What is supposed by Hardey (2007) in regards to the interactions between these digitally-transformed entities is that they are both shaped by a “mesh of user-generated data” (p. 879). Where individuals may use this information to “make nuanced choices” about places to occupy and inhabit, and that these choices may be “increasingly fleeting, planned and dynamic” (p. 880). He goes on to write: “[t]here is a potential rapid feedback loop here as locations in the city may experience sudden flows of visitors or customers as people follow lines of information or seek out the presence of those from their social network” (p. 880). The implications of this digital interweaving then is that these resources may encourage a ‘social sorting of the city’ (Burrows and Gane, 2006) as people contribute data and utilise the information from these resources to inform their movements through space. Taken together, the city may begin to follow patterns of habitation and sociability initally sketched out online — suggesting that these resources are not isolated in “cyberspace”, but are now part and parcel of everyday urban life.

PG — and social-locative media platforms more broadly — thus upset the ‘real/virtual’ dichotomy that is so engrained in our spatial imaginings of the internet and embodied in the aforementioned concept of ‘cyberspace’. Related to this upset, it is important to highlight how technically speaking, a ‘Pokestop’ or ‘Gym’ cannot be on public or private property, because they do not exist in the physical world. They are merely geolocational data points on Niantic’s servers represented by circles hovering over a stylised Google Map of the area surrounding the player. This visual representation of a data point is in turn interpreted by the player with the help of their mobile, smart device. In other words, the three overlapping geolocated points in Peg Paterson Park did not have any material ramifications in and of themselves. It was only when these augmentations became signifigant in the PG game space and gained value within the Sydney PG social media channels, that these augmented points could have any physical ramifications. But importantly, it is only via human-technology interaction, and often times the aggregated interactions of many players over time, that bring these augmentations into the realm of physical, material experience. In this way, this PG-related ‘assemblage of play’ suggests that we need new spatial metaphors for thinking about the internet and its relationship to lived experience.

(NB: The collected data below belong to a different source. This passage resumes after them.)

{"compound": "RhInO4", "space_group": "P21/c", "method": "AM05", "density of states within about 0.4 eV of the Fermi energy [states/eV per atom]": 0.656}
{"compound": "PbPtS", "space_group": "Pca21, No. 29", "system": "on the lattice of PtSnS", "method": "DFT-PBEsol", "computed band-gap energy [eV]": 0.00}
{"compound": "W2ZrTa3", "space_group": "P4/mmm, No. 123", "system": "+1% uniaxial strain along [001]", "method": "PET-OMAD-S (machine-learned potential)", "remark": "without LO-TO splitting", "highest optical phonon frequency at Γ [cm-1]": 180}
{"compound": "PbSiO4", "space_group": "C2221", "method": "LAK", "remark": "doubtful: it relaxed to a cell whose proportions differ from the given one's by over 8%", "enthalpy of formation [eV/atom]": -1.83}
{"compound": "Ti2PdRhZn2In2", "space_group": "P-4m2", "method": "DFT-PBEsol", "remark": "without LO-TO splitting", "highest optical phonon frequency at Γ [cm-1]": 247}
{"compound": "SnMgP2", "space_group": "I-42d, No. 122", "system": "+1.2% uniaxial strain along [110]", "method": "DFT-r2SCAN", "min. optical phonon freq. at Γ (imag. as negative) [cm-1]": 91.19, "one-third of the trace of the high-frequency dielectric tensor": 8.134, "long-wavelength refractive index n_∞ averaged over polarisation directions": 2.852}
{"compound": "ordered ReS0.5Te1.5", "space_group": "P-3m1, No. 164", "method": "DFT-r2SCAN", "remark": "doubtful: it includes the strain energy of another functional's geometry", "enthalpy of formation [eV/atom]": 0.10}
{"compound": "Ag2SrGeS4", "space_group": "I222, No. 23", "method": "DFT-r2SCAN", "enthalpy of formation [eV/atom]": -0.91}
{"compound": "ordered BaZnGe0.5Sn0.5", "space_group": "P-6m2, No. 187", "method": "MACE-MPA-0 (machine-learned potential)", "min. optical phonon freq. at Γ (imag. as negative) [cm-1]": 58.79}
{"compound": "InGeO3", "space_group": "P-31m, No. 162", "method": "r2SCAN+D3(BJ)-ATM", "total (electronic + ionic) dielectric constant": 8.7}
{"compound": "Ni2RuIrSi2", "space_group": "P4mm, No. 99", "method": "DFT-PBEsol", "total magnetic moment per atom [μ_B/atom]": 0.03}
{"compound": "ScAuGaAl4", "space_group": "P4/mmm", "method": "HSEsol+SOC", "computed band-gap energy [eV]": 0.00}
{"compound": "GaZn2AgSe4", "space_group": "I-42m, No. 121", "system": "+2.4% uniaxial strain along [110], other dimensions held", "method": "DFT-r2SCAN", "min. optical phonon freq. at Γ (imag. as negative) [cm-1]": 47.34}
{"compound": "InPdIrHf", "space_group": "F-43m, No. 216", "method": "HSE12s+SOC", "density of states within about 0.2 eV of the Fermi energy [states/eV per atom]": 0.460, "average Fermi velocity [10⁵ m/s]": 5.960}
{"compound": "W3MoS3Se5", "space_group": "P3m1", "system": "+2% biaxial strain in the (0001) plane, other dimensions held", "method": "HSE06+D3(BJ)", "computed minimum direct energy gap [eV]": 1.067}
{"compound": "Cu4CaAs2", "space_group": "R-3m, No. 166", "system": "+4.5% shear strain between [0001] and [1-100]", "method": "DFT-r2SCAN", "mean nearest-neighbour (NN) spacing [Å]": 2.499, "shortest bond length from Cu to its first coordination sphere [Å]": 2.413, "d_max from Cu to its first coordination shell [Å]": 3.141}
{"compound": "AlPtRuTi", "space_group": "I-4m2, No. 119", "method": "DFT-r2SCAN", "D_calc [g cm⁻³]": 10.73, "mean nearest-neighbour (NN) spacing [Å]": 2.664, "average distance from Ru to its 12 nearest neighbors [Å]": 2.750}
{"compound": "CaRb2Cl2I2", "space_group": "I4/mmm, No. 139", "system": "-1% biaxial strain in the (001) plane", "method": "PET-MAD-S 1.6 (machine-learned potential)", "strain energy per atom [meV/atom]": 1.247, "average in-plane normal stress (+ tensile, − compressive) [GPa]": -0.534}
{"compound": "Cs2PdBr3Cl", "space_group": "Amm2", "method": "AM05", "min. optical phonon freq. at Γ (imag. as negative) [cm-1]": 49.47}
{"compound": "YNaAs2O7", "space_group": "C2, No. 5", "method": "optB88-vdW", "remark": "doubtful: it includes the strain energy of another functional's geometry", "enthalpy of formation [eV/atom]": -2.15}
{"compound": "ordered Ba0.5Sr0.5SnN2", "space_group": "I-4, No. 82", "system": "-1% uniaxial strain along [110]", "method": "DFT-PBEsol", "min. optical phonon freq. at Γ (imag. as negative) [cm-1]": 105.8}
{"compound": "WTiSc", "space_group": "Imma, No. 74", "method": "vdW-DF3-opt2", "density of states within about 0.2 eV of the Fermi energy [states/eV per atom]": 2.068}
{"compound": "Ga4Ta3HfSb4", "space_group": "I4mm, No. 107", "method": "r2SCAN+rVV10", "enthalpy of formation [eV/atom]": -0.23}
{"compound": "PtMo", "space_group": "P-6m2, No. 187", "method": "optB88-vdW", "density of states within about 0.2 eV of the Fermi energy [states/eV per atom]": 0.781, "average Fermi velocity [10⁵ m/s]": 5.610, "unscreened plasma energy averaged over polarisation directions [eV]": 7.010, "Drude plasma frequency for light polarized in the basal plane [eV]": 7.209, "ħω_p,c [eV]": 6.595, "directionally averaged resistivity–mean free path product [10⁻¹⁶ Ω m²]": 6.340}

The metaphor of ‘cyberspace’ thus constrains, enables, and orders distinct ways of imagining the interactions between people, information, code, and devices through digital networks, and these imaginings in turn have signfigant effects for how politics are enacted and places brought into being (Graham, 2013). In the case of PG, and especially the media attention surrounding the ‘Safari Zone’, I would qualify this insight by adding that this inaccurate spatial imagining additionally affects how we understand and discuss ‘subjectivity’ and ‘agency’ in relation to digital technologies. In this way, I argue that players of PG are not ‘zombies’ with a mob mentality, so immersed in the reality on their screens that they have little to no regard for public space — but instead, are ‘networked individuals’ (Rainie and Wellman, 2012) who reguarly navigate ‘grounded augmented realities’ (Graham, 2013) and make conscious decisions to “follow lines of information” (Hardey, 2007, p. 880) in order to accomplish their in-game goals, and be apart of novel phenomena which re-enchants their localities and interfaces them with other peoples who share their interests.